Head of striking Los Angeles teachers' union aims to resume talks 'soon'

By Steve Gorman and Alex Dobuzinskis

LOS ANGELES (Reuters) - The head of the Los Angeles teachers union said he hoped to resume talks "very soon" as a strike that has interrupted classes for some 492,000 students in the second-largest U.S. public school system ticked into a third day on Wednesday.

More than 30,000 educators have walked off the job demanding higher pay, smaller classes and more staff, requests that the county's independent school district has described as unaffordable. The two sides have not held formal talks since the strike began on Monday.

Los Angeles Mayor Eric Garcetti and California Governor Gavin Newsom, both Democrats, have urged the two sides to return to the bargaining table. The school system does not answer to either of the two executives.

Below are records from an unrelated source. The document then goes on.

Neural-network predictions for known or invented materials (not first-principles results).

At the ML-HSE06 level, Tb5As4S (Amm2, #38) (remark: 4f levels left out) shows an estimated band gap Eg of 0.0 eV.

According to ML-r2SCAN+rVV10 with HSE06 band edges, Cu(111) on Si2N2O(110) (sinoite structure) has a Schottky barrier to the conduction band of 4.3 eV.

According to ML-r2SCAN, lanthanum aluminum silicide (La2AlSi) (P2_1/m, #11) has a bulk modulus of 57 GPa.

At the ML-r2SCAN+rVV10 level, WSSe monolayer (Se side down) supported on Zn(10-10) shows a work of separation without relaxation of 0.4 J/m².

According to ML-r2SCAN, Ti4Nb3Si8Mo3 (P321) has a bulk modulus of 195 GPa.

According to ML-r2SCAN with HSE06 band edges, a magnesium-for-zinc substitution (Mg_Zn) in zinc sulfide (ZnS) (P6_3mc, #186) (in the growth regime where the defect forms most readily) (remark: further charges may be stable) has a ΔHf (EF = E_VBM + Eg/2) of 0.1 eV.

According to ML-r2SCAN, Ca3Hf2Ga18Cu3Ge12Pd2 (P4mm) has an estimated band gap Eg of 0.0 eV.

At the ML-r2SCAN+rVV10 level, Cd3CaLi4Cl9F3 (Pc, #7) shows an estimated band gap Eg of 4.2 eV.

At the ML-r2SCAN+rVV10 level, Sr2Ca2Cr2S (I4/mmm) shows a G of 18 GPa.

At the ML-r2SCAN with hybrid band edges level, a 4H-SiC channel with a BScO3 dielectric (remark: a learned potential made the glass; this method failed a lab check) shows a CBM of BScO3 relative to 4H-SiC of 1.6 eV.

At the ML-r2SCAN+rVV10 with HSE06 band edges level, a nitrogen-for-selenium substitution (N_Se) in ε-GaSe (remark: further charges may be stable) shows a (-/0) CTL above the VBM of 0.2 eV.

At the ML-r2SCAN level, Pd14FeBi intermetallic (Amm2, #38) shows a resistivity ρ at 300 K of 30 micro-ohm cm.

At the ML-r2SCAN+rVV10 level, a dilute Mn solute in Bi (R-3m) shows a solution energy relative to the elemental solute of 1.0 eV.

According to ML-HSE06, the nitrogen self-interstitial (N_i) in MgSiN2 (I-42d, #122) (remark: further charges may be stable) has a (0/+) CTL above the VBM of 1.9 eV.

At the ML-r2SCAN level, the BaP–ZrO2 interface (remark: a learned potential made the glass; this method failed a lab check) shows an EWF of 3.6 eV.

At the ML-r2SCAN with HSE06 band edges level, O vacancy in MgZr(PO4)2 (P-1) (in the growth that favours it most) (remark: further charges may be stable) shows a ΔHf (EF = E_VBM + Eg/2) of 1.4 eV.

At the ML-r2SCAN+rVV10 level, a-In0.81Sn0.11Hf0.08O1.595 (remark: a learned potential made the glass) shows a formation energy relative to the pure elements of -2.0 eV atom⁻¹.

According to ML-r2SCAN, strontium chromium copper antimonide (Sr4CrCu6Sb6) (P-3m1, #164) has a resistivity ρ at 300 K of 39 micro-ohm cm.

According to ML-r2SCAN, YLiP4O12 (C2/c, #15) has a static εr of 6.0.

At the ML-r2SCAN+rVV10 level, mercury manganese sulfide (HgMn2S4) (Fd-3m, #227) shows an estimated band gap Eg of 0.0 eV.

According to ML-r2SCAN, a neutral nitrogen vacancy (V_N) in Sr2Ba4Ge3N6 (Cmce, #64) (N-rich) has a formation energy of 1.1 eV.

According to ML-r2SCAN+rVV10, W3Pb2GaTa3S10 (R3, #146) has a bulk modulus of 65 GPa.

At the ML-r2SCAN level, V2Ga5 on ZnS(001) shows an interface energy per unit area of 1.0 J/m².

At the ML-r2SCAN+rVV10 level, MoSi2N4 monolayer supported on Td-MoTe2 shows a work of separation without relaxation of 0.3 J/m².

According to ML-r2SCAN, the TiZr–Al2O3 interface (remark: a learned potential made the glass; this method failed a lab check) has an EWF of 3.7 eV.

At the ML-r2SCAN level, the (110) surface of VMo4O6 (P4/mbm) shows an electron work function of 4.0 eV.

According to ML-r2SCAN, Au and Zn on each other's sites in Au3Zn intermetallic (Pm-3m, #221) (charge: 0) has an energy cost of swapping two nearby atoms of 0.2 eV.

According to ML-r2SCAN, Sr2Ta12Si5AgGe (Cmcm, #63) has an estimated band gap Eg of 0.0 eV.

At the ML-r2SCAN level, the zinc-blende CaTe(100) surface (from the bulk band edges) shows a valence band maximum below the vacuum level of 6.1 eV.

At the ML-r2SCAN+rVV10 level, potassium niobium molybdenum selenide (KNbMo2Se6) (P-62m, #189) (remark: without LO-TO splitting) shows a top zone-centre optical mode of 328 1/cm.

At the ML model of a dielectric-dependent hybrid with spin–orbit coupling level, the β-AlIn0.5Ga0.5O3–β-Al0.5In0.5GaO3 heterointerface grown on β-Al0.5Ga1.5O3(010) (remark: this method failed a lab check) shows a VBM of β-AlIn0.5Ga0.5O3 relative to β-Al0.5In0.5GaO3 of -0.3 eV.

According to ML-r2SCAN+rVV10, C12H24N3O12Y (R3) has an effective mass of a hole (m*h) of 12 mₑ.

Thousands of teachers represented by the United Teachers Los Angeles (UTLA) union were set to picket on Wednesday, while the Los Angeles Unified School District (LAUSD) planned to use administrators and substitute teachers to keep schools open.

UTLA President Alex Caputo-Pearl told a morning news conference that he aimed to "get back to the table very soon."

A representative for LAUSD Superintendent Austin Beutner did not immediately respond to requests for comment.

Newsom has been pushing for the strike to end.

"This impasse is disrupting the lives of too many kids and their families," the governor said in an online statement on Tuesday. "I strongly urge all parties to go back to the negotiating table and find an immediate path forward that puts kids back into classrooms and provides parents certainty."

The Los Angeles walkout followed a wave of teachers' strikes across the United States over pay and school funding, including in West Virginia, Kentucky, Oklahoma and Arizona. Those represented battles between teachers' unions and Republican-dominated state governments focused on cutting costs, while the Los Angeles strike is the largest in a Democratic-controlled state.

Denver teachers could vote to strike by Saturday if no deal on a new contract is reached by then.

Beutner said the district had offered staff increases that would cost $130 million a year - more than county officials have said is available - while the union's demands would cost $800 million.

Beutner on Tuesday offered to accompany teachers in lobbying state lawmakers to increase education funding.

The union wants a 6.5 percent pay raise. LAUSD teacher pay currently averages $75,000, according to state figures. The district has offered a 6 percent hike with back pay.